> _Problem requirements_
According to the excerpt on sea lions and pointing cues, how many Frisbees were placed in front of the caretaker in Study 2?

> _Excerpt provided_
══════════
Bars represent the percentage of correct reponses for each sea lion across the six pointing cues used in Study 1: Point and Gaze (PG), Point (P), Cross-body point (C), Elbow point (E), Gaze (G), and Foot point (F). The cues were presented in a predetermined semi-random order (14 trials per cue for each subject). Curves represent their mean latencies (starting when the caretaker began to produce the cue and ending when the subject touched the Frisbee). Dotted lines represent chance level (50 %). *p ≤ .05, **p ≤ .01, ***p ≤ .001, binomial tests.

Table 1 Number of correct trials in the first and second half of the trials (seven trials each) for Study 1, and in the first and last ten-trial blocks for Studies 2–3, and response in the very first trial (underlined value: correct; non-underlined value: incorrect), across conditions for each subject (Santo, Smack, Gonzo, Kaï).

Latencies (Fig. 2) were shorter with PG, P, and C than with the less conspicuous cues (G, E, and F). Santo's latencies were significantly longer with F compared to all pointing gestures involving the arm; with E versus PG and C; and with F versus PG and P (permutation tests: ps < .05 in all cases). Smack's latencies were longer with G than PG, P, C, and E (p < .05 for C, ps < .01 for the others). It took Gonzo longer to choose with G versus PG, P (ps < .05) and F (p < .01). It took Kaï longer with F compared to PG, P and C (ps < .01). During these intervals, the sea lions typically stayed at their starting place, or moved very slowly, making gaze alternations between the caretaker and the Frisbees. As their performances show, the sea lions were able to interpret variations of the pointing gesture correctly, but sometimes hesitated and waited for cue repetition before acting.

Study 2

Methods

Subjects

Subjects included three of the four previous participants: Santo, Smack, and Gonzo.

Procedure

The general procedure was the same as in Study 1, except that instead of two targets, there were four. We used a similar design to that of Morissette et al. (1995) and Lakatos et al. (2011). Four identical Frisbees were placed in front of the caretaker in such a way that the distances between each Frisbee and the tested subject were the same (approximately 1.5 m). In the starting position, the caretaker stood behind the two inner Frisbees (hereafter called “proximal” targets), while the subject faced him behind the two outer (“distal”) targets. Consequently, the targets lay along the same visual line, and pointing gestures towards distal and proximal targets differed by the angle of the caretaker’s arm (50° and 20°, respectively). Thus, even when the caretaker pointed to a distal target, his/her pointing finger was actually closer to the proximal target located on the same side (respectively 1.50 m and 0.90 m) (Fig. 3a). Each Frisbee was pointed to an equal number of times, in a semi-random order, with a total of 60 trials per subject.
══════════
> _Dataset content_
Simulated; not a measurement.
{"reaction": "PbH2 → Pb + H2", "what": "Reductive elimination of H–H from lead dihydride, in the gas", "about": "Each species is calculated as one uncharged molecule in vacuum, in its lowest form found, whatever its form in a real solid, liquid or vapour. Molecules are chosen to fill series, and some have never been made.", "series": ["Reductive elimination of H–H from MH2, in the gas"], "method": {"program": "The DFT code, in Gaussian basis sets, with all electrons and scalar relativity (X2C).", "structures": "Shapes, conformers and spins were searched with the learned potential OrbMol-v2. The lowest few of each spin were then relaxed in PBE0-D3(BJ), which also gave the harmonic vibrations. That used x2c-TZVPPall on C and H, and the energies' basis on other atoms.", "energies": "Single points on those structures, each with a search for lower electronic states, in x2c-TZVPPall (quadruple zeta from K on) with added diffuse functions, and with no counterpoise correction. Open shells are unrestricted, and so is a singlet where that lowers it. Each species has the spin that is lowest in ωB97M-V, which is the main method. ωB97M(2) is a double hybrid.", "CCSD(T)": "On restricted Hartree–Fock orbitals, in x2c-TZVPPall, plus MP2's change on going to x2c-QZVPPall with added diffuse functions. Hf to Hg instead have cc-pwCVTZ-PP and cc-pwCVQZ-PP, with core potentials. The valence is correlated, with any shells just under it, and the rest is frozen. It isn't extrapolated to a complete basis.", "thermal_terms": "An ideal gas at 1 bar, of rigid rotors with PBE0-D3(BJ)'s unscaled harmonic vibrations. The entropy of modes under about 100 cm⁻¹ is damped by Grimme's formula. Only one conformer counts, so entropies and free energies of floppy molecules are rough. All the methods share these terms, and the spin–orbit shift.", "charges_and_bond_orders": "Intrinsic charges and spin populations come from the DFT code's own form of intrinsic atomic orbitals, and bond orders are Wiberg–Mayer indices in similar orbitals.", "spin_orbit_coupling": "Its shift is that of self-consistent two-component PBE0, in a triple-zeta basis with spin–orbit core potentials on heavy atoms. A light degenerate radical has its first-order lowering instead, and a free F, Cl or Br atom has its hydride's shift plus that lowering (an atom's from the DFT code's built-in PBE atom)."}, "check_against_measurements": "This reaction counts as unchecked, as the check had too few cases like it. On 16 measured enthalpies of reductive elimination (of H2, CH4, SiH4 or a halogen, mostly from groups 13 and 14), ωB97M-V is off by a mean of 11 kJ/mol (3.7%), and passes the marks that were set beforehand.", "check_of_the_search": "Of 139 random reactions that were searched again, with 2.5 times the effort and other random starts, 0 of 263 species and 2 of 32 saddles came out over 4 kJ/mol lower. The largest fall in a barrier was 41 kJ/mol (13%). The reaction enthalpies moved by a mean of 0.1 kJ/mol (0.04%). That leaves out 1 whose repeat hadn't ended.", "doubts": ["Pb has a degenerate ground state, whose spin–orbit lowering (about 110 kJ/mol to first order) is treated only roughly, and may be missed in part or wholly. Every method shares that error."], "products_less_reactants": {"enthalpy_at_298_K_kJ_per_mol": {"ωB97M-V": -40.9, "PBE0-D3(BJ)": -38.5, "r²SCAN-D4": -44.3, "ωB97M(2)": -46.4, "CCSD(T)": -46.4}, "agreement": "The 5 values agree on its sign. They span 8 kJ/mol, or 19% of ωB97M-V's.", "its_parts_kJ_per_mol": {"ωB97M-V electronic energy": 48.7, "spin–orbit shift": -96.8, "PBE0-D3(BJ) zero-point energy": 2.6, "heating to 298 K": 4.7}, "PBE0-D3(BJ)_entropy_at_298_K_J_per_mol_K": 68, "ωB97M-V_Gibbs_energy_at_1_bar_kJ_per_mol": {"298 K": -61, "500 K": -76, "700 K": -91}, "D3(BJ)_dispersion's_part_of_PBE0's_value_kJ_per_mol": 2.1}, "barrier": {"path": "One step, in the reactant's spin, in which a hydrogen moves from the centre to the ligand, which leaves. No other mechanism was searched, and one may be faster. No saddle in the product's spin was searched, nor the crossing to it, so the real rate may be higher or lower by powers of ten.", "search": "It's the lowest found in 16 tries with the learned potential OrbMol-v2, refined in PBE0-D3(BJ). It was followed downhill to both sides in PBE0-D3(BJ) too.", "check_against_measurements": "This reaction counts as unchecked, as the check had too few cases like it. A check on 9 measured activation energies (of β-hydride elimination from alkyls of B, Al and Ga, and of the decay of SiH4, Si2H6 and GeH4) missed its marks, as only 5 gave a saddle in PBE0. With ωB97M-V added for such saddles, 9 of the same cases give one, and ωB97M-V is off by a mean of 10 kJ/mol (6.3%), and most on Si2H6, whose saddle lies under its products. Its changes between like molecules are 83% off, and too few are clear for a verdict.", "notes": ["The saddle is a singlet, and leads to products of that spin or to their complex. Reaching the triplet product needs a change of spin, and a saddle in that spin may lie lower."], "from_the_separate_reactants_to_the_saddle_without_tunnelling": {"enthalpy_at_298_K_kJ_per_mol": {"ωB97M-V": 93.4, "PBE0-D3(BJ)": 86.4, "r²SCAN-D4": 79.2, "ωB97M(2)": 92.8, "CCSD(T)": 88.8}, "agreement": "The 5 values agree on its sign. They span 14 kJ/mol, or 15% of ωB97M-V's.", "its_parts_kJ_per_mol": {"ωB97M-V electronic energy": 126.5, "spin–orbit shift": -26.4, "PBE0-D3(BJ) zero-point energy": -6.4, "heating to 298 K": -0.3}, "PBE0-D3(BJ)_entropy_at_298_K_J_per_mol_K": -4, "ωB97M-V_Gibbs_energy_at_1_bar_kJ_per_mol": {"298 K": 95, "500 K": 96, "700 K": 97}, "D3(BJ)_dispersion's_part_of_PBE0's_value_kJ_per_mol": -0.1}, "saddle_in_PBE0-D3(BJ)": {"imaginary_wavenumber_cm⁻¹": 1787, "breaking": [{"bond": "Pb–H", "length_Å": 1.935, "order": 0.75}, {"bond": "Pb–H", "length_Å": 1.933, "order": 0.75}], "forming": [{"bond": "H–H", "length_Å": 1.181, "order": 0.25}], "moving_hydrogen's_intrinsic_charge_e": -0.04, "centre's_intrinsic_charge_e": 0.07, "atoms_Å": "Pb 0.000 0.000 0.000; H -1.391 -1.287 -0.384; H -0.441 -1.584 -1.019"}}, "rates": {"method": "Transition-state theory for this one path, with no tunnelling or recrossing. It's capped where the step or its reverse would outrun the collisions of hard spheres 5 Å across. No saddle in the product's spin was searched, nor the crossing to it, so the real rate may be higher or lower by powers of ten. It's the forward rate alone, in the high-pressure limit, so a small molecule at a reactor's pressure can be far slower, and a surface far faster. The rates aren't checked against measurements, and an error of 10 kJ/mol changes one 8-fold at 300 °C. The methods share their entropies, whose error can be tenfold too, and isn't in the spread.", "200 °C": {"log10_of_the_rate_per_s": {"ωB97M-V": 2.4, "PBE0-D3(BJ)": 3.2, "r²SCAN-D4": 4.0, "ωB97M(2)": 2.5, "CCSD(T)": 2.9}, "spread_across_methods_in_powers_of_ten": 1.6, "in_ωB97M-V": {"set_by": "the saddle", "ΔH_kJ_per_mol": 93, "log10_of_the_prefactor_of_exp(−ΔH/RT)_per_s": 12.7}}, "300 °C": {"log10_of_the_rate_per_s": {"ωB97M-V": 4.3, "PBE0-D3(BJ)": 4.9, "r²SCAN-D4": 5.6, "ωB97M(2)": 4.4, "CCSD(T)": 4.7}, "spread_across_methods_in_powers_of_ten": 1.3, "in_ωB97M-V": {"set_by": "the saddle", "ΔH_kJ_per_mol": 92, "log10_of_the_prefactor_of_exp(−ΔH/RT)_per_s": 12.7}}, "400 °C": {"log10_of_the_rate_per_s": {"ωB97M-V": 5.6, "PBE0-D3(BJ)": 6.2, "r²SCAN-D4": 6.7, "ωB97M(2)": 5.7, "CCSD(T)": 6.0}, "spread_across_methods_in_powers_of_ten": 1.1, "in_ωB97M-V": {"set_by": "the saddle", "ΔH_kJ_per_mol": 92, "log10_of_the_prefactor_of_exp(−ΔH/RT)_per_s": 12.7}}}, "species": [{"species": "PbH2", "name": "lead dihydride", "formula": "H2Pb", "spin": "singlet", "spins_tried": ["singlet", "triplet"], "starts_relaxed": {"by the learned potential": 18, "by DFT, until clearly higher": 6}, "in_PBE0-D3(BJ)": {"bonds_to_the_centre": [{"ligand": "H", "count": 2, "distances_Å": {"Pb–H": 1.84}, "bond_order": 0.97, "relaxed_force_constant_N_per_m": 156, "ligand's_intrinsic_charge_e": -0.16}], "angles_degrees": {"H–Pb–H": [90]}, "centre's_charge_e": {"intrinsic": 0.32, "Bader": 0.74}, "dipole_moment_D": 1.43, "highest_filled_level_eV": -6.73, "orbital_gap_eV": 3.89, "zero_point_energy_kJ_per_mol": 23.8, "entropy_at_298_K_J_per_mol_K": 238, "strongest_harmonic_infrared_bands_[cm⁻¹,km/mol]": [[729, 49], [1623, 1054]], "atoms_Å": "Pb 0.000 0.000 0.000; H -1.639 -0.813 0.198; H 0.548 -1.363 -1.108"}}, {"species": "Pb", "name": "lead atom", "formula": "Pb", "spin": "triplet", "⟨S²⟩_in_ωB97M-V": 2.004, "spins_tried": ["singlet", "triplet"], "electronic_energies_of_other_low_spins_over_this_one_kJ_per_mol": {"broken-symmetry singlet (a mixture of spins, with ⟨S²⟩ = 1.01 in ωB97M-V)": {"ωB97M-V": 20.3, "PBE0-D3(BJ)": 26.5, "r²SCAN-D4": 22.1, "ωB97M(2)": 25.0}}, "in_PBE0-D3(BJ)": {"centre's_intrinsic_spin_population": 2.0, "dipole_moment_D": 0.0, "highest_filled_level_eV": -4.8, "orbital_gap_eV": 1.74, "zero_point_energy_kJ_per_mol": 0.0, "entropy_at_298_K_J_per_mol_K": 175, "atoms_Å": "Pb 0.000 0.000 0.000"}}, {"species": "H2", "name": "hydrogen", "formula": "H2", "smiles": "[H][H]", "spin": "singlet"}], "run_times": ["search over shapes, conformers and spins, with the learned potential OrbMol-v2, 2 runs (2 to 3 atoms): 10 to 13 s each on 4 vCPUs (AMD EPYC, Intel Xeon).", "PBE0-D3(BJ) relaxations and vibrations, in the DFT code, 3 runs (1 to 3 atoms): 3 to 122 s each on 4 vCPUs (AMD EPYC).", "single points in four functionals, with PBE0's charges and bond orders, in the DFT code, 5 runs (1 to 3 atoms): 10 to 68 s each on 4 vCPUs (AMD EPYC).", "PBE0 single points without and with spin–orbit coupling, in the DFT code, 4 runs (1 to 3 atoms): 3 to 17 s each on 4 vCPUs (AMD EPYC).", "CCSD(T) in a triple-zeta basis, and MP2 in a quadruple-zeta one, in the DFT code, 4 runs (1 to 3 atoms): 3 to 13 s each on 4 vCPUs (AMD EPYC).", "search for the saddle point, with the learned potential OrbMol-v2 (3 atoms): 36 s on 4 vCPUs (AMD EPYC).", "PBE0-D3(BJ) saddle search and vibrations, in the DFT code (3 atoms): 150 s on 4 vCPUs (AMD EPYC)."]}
══════════
> _Answer box_
Four identical Frisbees.